Once your case survives all motions the employer launches to kill your case, you then can have your constitutional right to a jury trial, to have a jury of your peers resolve your dispute. 

A trial consists of the following:

  • Jury selection. At trial, first the parties will select a jury. This means that the judge or the lawyers or both (mostly the judge in federal court) will ask questions of the jurors to make sure that they can be fair and impartial to both sides.
  • Opening Statement. The opening statements are an opportunity for each side to tell the jury what they expect the evidence will be. This gives the jury a preview of the case.
  • Evidence. The testimony of all of the witnesses and the admission of the documentary evidence (much of which may have been previously admitted during the pretrial phase).
  • Closing Argument. Closing arguments is where the lawyers tell the jury why they believe the jury should rule in favor of their clients.
  • Jury instructions.

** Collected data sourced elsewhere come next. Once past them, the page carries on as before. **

Calculated properties

We ran HSE06-D3(BJ)//r²SCAN+rVV10 on Mo(CO)6 adsorbed on a full inhibitor layer of 1,2,4-triazole (bound by triazole + OH* → C2H2N3* + H2O; 3.4 per nm²) on amorphous SiO2 with 4.1 OH per nm² (1.45 nm² cell) (remark: not checked against measurements; one patch of a glass that a learned potential made; the slab has a lower form) and found that its molecular adsorption energy (negative if bound) is -0.63 eV.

{"compound": "the reaction O3* → O2* + O* on Ru(0001) precovered with 1.3 (Cp) per nm²", "system": "1.59 nm² cell", "method": "r2SCAN+rVV10//rev-vdW-DF2", "remark": "the same calculation in rev-vdW-DF2 missed its lab check on clean surfaces' barriers; an adsorbed state may be short-lived; it may split as it lands; no saddle, as the path falls straight to the products; a reactant or product has no intact minimum; further bonds break past the saddle", "maximum energy along the proposed path relative to the separately adsorbed products [eV]": 3.37}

Task: estimate the DFT (PBE) result for the TiGeSb(100) surface in P4/nmm (9.2 Å film).
Answer: density of states within about 0.2 eV of the Fermi level 0.711 states/eV per atom

Q: What does DFT (PBEsol) give for the ordered Sn0.25Si0.25Ge0.5(11-20) surface in P3m1 (4.1 Å film, hydrogen-capped)?
A: The ionization energy is 5.4 eV.

As measured, bulk Sb2SeTe2 (R-3m) has a band gap of 0.34 eV (296 K, optical transmission).
Q: What does DFT-LDA give for an atomically thin sheet of Sb2SeTe2 in R3m (3 layers) (remark: doubtful: the gap is so narrow that the bands may be crossed or inverted)?
A: The computed band gap is 0.1 eV.

Q: What does DFT (PBE) give for PdPtSe2S2 in P-1 (remark: doubtful: it includes the strain energy of another functional's geometry)?
A: The energy of mixing from PdSeS and PtSeS in the P21/c structure is -2.521 meV/atom.

In experiments on MgMnO3 (R-3), the ordered moment is 2.527 μB (for Mn, 3 K, powder neutron diffraction).
Q: What does DFT (PBEsol) give for MgMnO3 ilmenite?
A: The largest spin moment on one atom is 2.370 μB.

Task: estimate the DFT (PBEsol) result for calcium fluoride in I4/mmm (under +1.5% of biaxial strain in the (001) plane).
Answer: lattice constant a 3.895 Å and lattice constant c 5.381 Å

Q: What does HSEsol give for the (010) surface of Ge2SSe in Cm (3.8 Å film)?
A: The electron affinity is 3.8 eV.

In the lab, CdS (F-43m) shows a volume of 24.81 Å³/atom (diffraction).
Q: What does PET-OMat-S (machine-learned potential) give for rock-salt CdS in Fm-3m?
A: The volume is 21 Å³/atom.

Task: estimate the DFT (PBE) result for zinc-blende aluminum nitride.
Answer: mean electron mass 0.37 m_e

Q: What does DFT (PBEsol) give for FeCuCo2Mn2Ni2 in P4mm (remark: doubtful: it includes the strain energy of another functional's geometry)?
A: The energy of mixing from FeCoMnNi and CuCoMnNi in the P4mm structure is -2.983 meV/atom.

Task: estimate the DFT (PBE) result for AuNiSb2 in P-3m1.
Answer: volume 21 Å³/atom

Task: estimate the r2SCAN+D4 result for ordered Al0.5Ga0.5Te0.5Se0.5 in P3m1.
Answer: energy of formation -0.6 eV/atom

Q: What does DFT-LDA give for Rb2BiSbAl2O7 in P3m1?
A: The mean electron mass is 0.75 m_e.

Q: What does HSEsol give for neutral antisite Ga on the In sublattice in ordered In0.5Ga0.5P0.5As0.5 in P3m1 (36-atom cell)?
A: The computed widest gap near the Fermi level is 0.757 eV and the computed gap between filled and empty levels is 0.757 eV.

Q: What does MACE-MPA-0 (machine-learned potential) give for CoCuTe4 in P21/c?
A: The shear modulus (Hill average) is 39.02 GPa, the Young's modulus (Hill average) is 97.24 GPa, the Poisson's ratio (Hill average) is 0.246, the longitudinal speed of sound in a polycrystal is 3.861 km/s, the transverse speed of sound in a polycrystal is 2.240 km/s and the elastic Debye temperature is 262.1 K.

Task: estimate the HSE06@PBE result for the chalcopyrite silver thiogallate(110) surface in I-42d (6.1 Å film).
Answer: electron affinity 3.7 eV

DFT results

According to r2SCAN+rVV10, stannite InMn2CuSe4 (uniaxial strain ∥ [110]: -0.5%) has a magnetization M of 0.0 μB per atom.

The judge then instructs the jury on the law. The jury will then go to the jury room to deliberate and reach a verdict.  They are instructed that only the evidence and the law, i.e., jury instructions and the evidence, should be considered in reaching their verdict.

After the jury reaches a verdict, either party can ask the judge to change the ruling if it believes the jury was unreasonable. In federal court, the judge may reduce the amount of money awarded, may order a new trial, or may change the verdict. Generally, the judge will only do this in exceptional circumstances.